**Activity:** In the forum thread on calculating HLP, why does the 70% and 30% case with two labelers come out at 0.58? Explain in one to three sentences.

**Supplied passage:**
I am confused about 70% of labelers will use the first one and 30% of labelers will use the second one. Then if we have two labelers…

Are those two labelers different than the 70% and 30% above? How we came up with the 70,% and 30%.

For example I have this sentence " I feel your service is OK". I have 10 labelers. 6 label them as positive and 4 label them as negative. What will be the equation for HLP then?

Second question: what if have four possible labels to the same sentence say: positive, negative, indeterminate, neither and 10 labelers as above. How can I calculate HLP.

Thanks for your help

hi @Abdulrahman , welcome to the community!

70% is the probability that a labeler chooses the first representation as the transcript for the voice input. 30% is the probability that a labeler chooses the other representation.

When we have two labellers, the HLP is the probability two of them agree on the representation of an input voice, and calculated in the video as:

0.7*0.7 (two labellers agree it is first representation) + 0.3*0.3 (two labellers agree on the second) = 0.58

For your example, I can interpret it as 60% of the time or with a probability of 0.6 one labeler will mark the sentence as positive, and 40% of the time one mark it as negative. You can apply the same formula for two labelers as above or for more than two labelers you can sum up the probability they agree on the output.

For second question:

when you have more than two labels, after the labellers mark all the inputs, you will be able to calculate the ratio of how many labellers for each labels, i.e. you have a emprical probability for how likely a labeler will mark an input sentence. The HLP again will be the probability of all the labellers agree on one output. So you can apply the above formula:

let’s say the probability for 4 labels are : 0.6 0.2 0.1 0.1 and there are two labellers.

The HLP = 0.6*0.6 + 0.2*0.2 + 0.1*0.1 + 0.1*0.1 = 0.42

Hope it helps.

Cuong

2 Likes

Let me add some clarification on where the 70% and 30% come from, and I think that makes you confused. In my understanding, before you can train the model, you need to get your data labeled. You can hire people to do it. For example you hire 100 people to do the label, and 70 of them labeled the input using first representation, and 30 of them labeled the other representation. And that is where the number come from.

For HLP calculation, you then need to choose how many labelers to do the calculation, and here in the video example, there were two labelers.

Thank you so much @tranvinhcuong. A very articulated explanation. Makes sense to me. Appreciated.

Yes, the confusion is from where the probability was calculated. It seems a prior probability as you illustrated.

1 Like

**Data section:**
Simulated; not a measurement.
{"formula": "V2Sb(PO4)3", "space_group": "C2/c", "property": "magnetic ground state among collinear orders", "method": {"name": "r²SCAN+U (U = 1 eV on V)", "program": "dft", "known_error": "On oxides and halides with a U in our tests, it told rightly whether a magnet has a net moment or is an antiferromagnet in 158 of 184, missed measured ordered moments by 0.3 μB on average, and gave an order to 10 of 11 that really have none. Its competing phases and elements may have used any of our builds. Put on one zero, their energies agreed within 0.13 meV per atom in nine of ten, but about one magnetic run in fifty ended in another state."}, "notes": ["The moments are spins alone, and a site's is that within a sphere whose radius is about 0.4 of its atom's shortest bond.", "The values with spin–orbit coupling rest on a further run, with no atom moved and the spins started along c. All the others leave it out.", "In our tests on oxides, the gap in r²SCAN with a U missed measured ones by 0.5 eV on average, and was about as often too wide as too narrow.", "With a U, an order of the d orbitals can distort a crystal far more than it really does."], "caution": "Some of these results are doubtful; see the notes after them.", "structure": {"cell": {"a": 14.891, "b": 8.585, "c": 8.84, "beta": 124.84}, "sites": [["V", "8f", 0.1029, 0.249, 0.5612], ["Sb", "4c", 0.25, 0.25, 0], ["P", "4e", 0, 0.9611, 0.25], ["P", "8f", 0.1445, 0.3948, 0.2492], ["O", "8f", 0.0413, 0.3418, 0.0692], ["O", "8f", 0.0603, 0.0551, 0.4266], ["O", "8f", 0.0871, 0.146, 0.7587], ["O", "8f", 0.152, 0.3542, 0.4215], ["O", "8f", 0.1584, 0.4246, 0.7521], ["O", "8f", 0.2405, 0.3224, 0.2481]], "relaxed_in": "r²SCAN+U (U = 1 eV on V)", "starting_structure": "a calculated one from the Materials Project"}, "values": {"magnetic_order": "antiferromagnetic", "kind_of_order_is_decided_in_this_method": true, "net_moment_μB_per_formula_unit": 0.0, "site_moments_μB": {"V": [1.51, -1.51]}, "with_spin_orbit": {"sizes_of_spin_moments_μB": {"V": 1.51}}, "without_it_on_the_same_k_points": {"sizes_of_spin_moments_μB": {"V": 1.51}}, "list_of_orders": [{"order": "spins opposed in all of the V–V pairs at 4.52 Å, all at 5.01 Å and none at 5.08 Å", "energy_meV_per_magnetic_atom": -1.7}, {"order": "spins opposed in all of the V–V pairs at 4.52 Å, none at 5.01 Å and all at 5.08 Å", "energy_meV_per_magnetic_atom": -1.7}, {"order": "the ground state's order (spins opposed in all of the V–V pairs at 4.52 Å, all at 5.01 Å and all at 5.08 Å)", "energy_meV_per_magnetic_atom": -1.5}, {"order": "spins opposed in all of the V–V pairs at 4.52 Å, none at 5.01 Å and none at 5.08 Å", "energy_meV_per_magnetic_atom": -1.3}, {"order": "parallel spins", "energy_meV_per_magnetic_atom": 0}]}, "ground_state": {"method": "r²SCAN+U", "program": "dft", "energy_above_hull_meV_per_atom": 59}, "notes_on_the_results": {"notes": ["By their coarse meshes of k-points, the list's energies can be several meV off.", "The crystal's relaxation began in space group R-3c with 36 atoms in the primitive cell, and didn't keep that symmetry.", "Spins are opposed in all of the V–V pairs at 4.52 Å and in all at 5.01 Å. The spins form alternating (1 1 −1) layers, 2.6 to 3.6 Å apart.", "This is the lowest state found from 11 collinear starts. The list's distances and energies, per V, are from rougher runs with fewer k-points, on the structure relaxed from parallel spins. With the two compared states relaxed and with the full k-points, this state lies 1.6 meV per V below parallel spins. The order that is lowest in the list has no final run to set against this one, so the pattern of the opposed spins is in doubt. The list leaves out further states, from −0.7 up.", "The electrons with a U may settle in several states, and this is the lowest that a search found in this cell. The orbitals with a U have less symmetry than the starting structure, and the atoms were free to follow. A run that starts from free atoms' orbitals, with high parallel spins, ends instead in a metal. That lies 35 meV per atom above the lowest state that a search of the orbitals finds, with both on a starting guess that a learned potential had relaxed and DFT hadn't."]}}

**Reply:** With two labelers, the HLP is the probability that both agree on the representation of an input voice. The chance that both choose the first is 0.7*0.7 and the chance that both choose the second is 0.3*0.3, and adding these gives 0.58.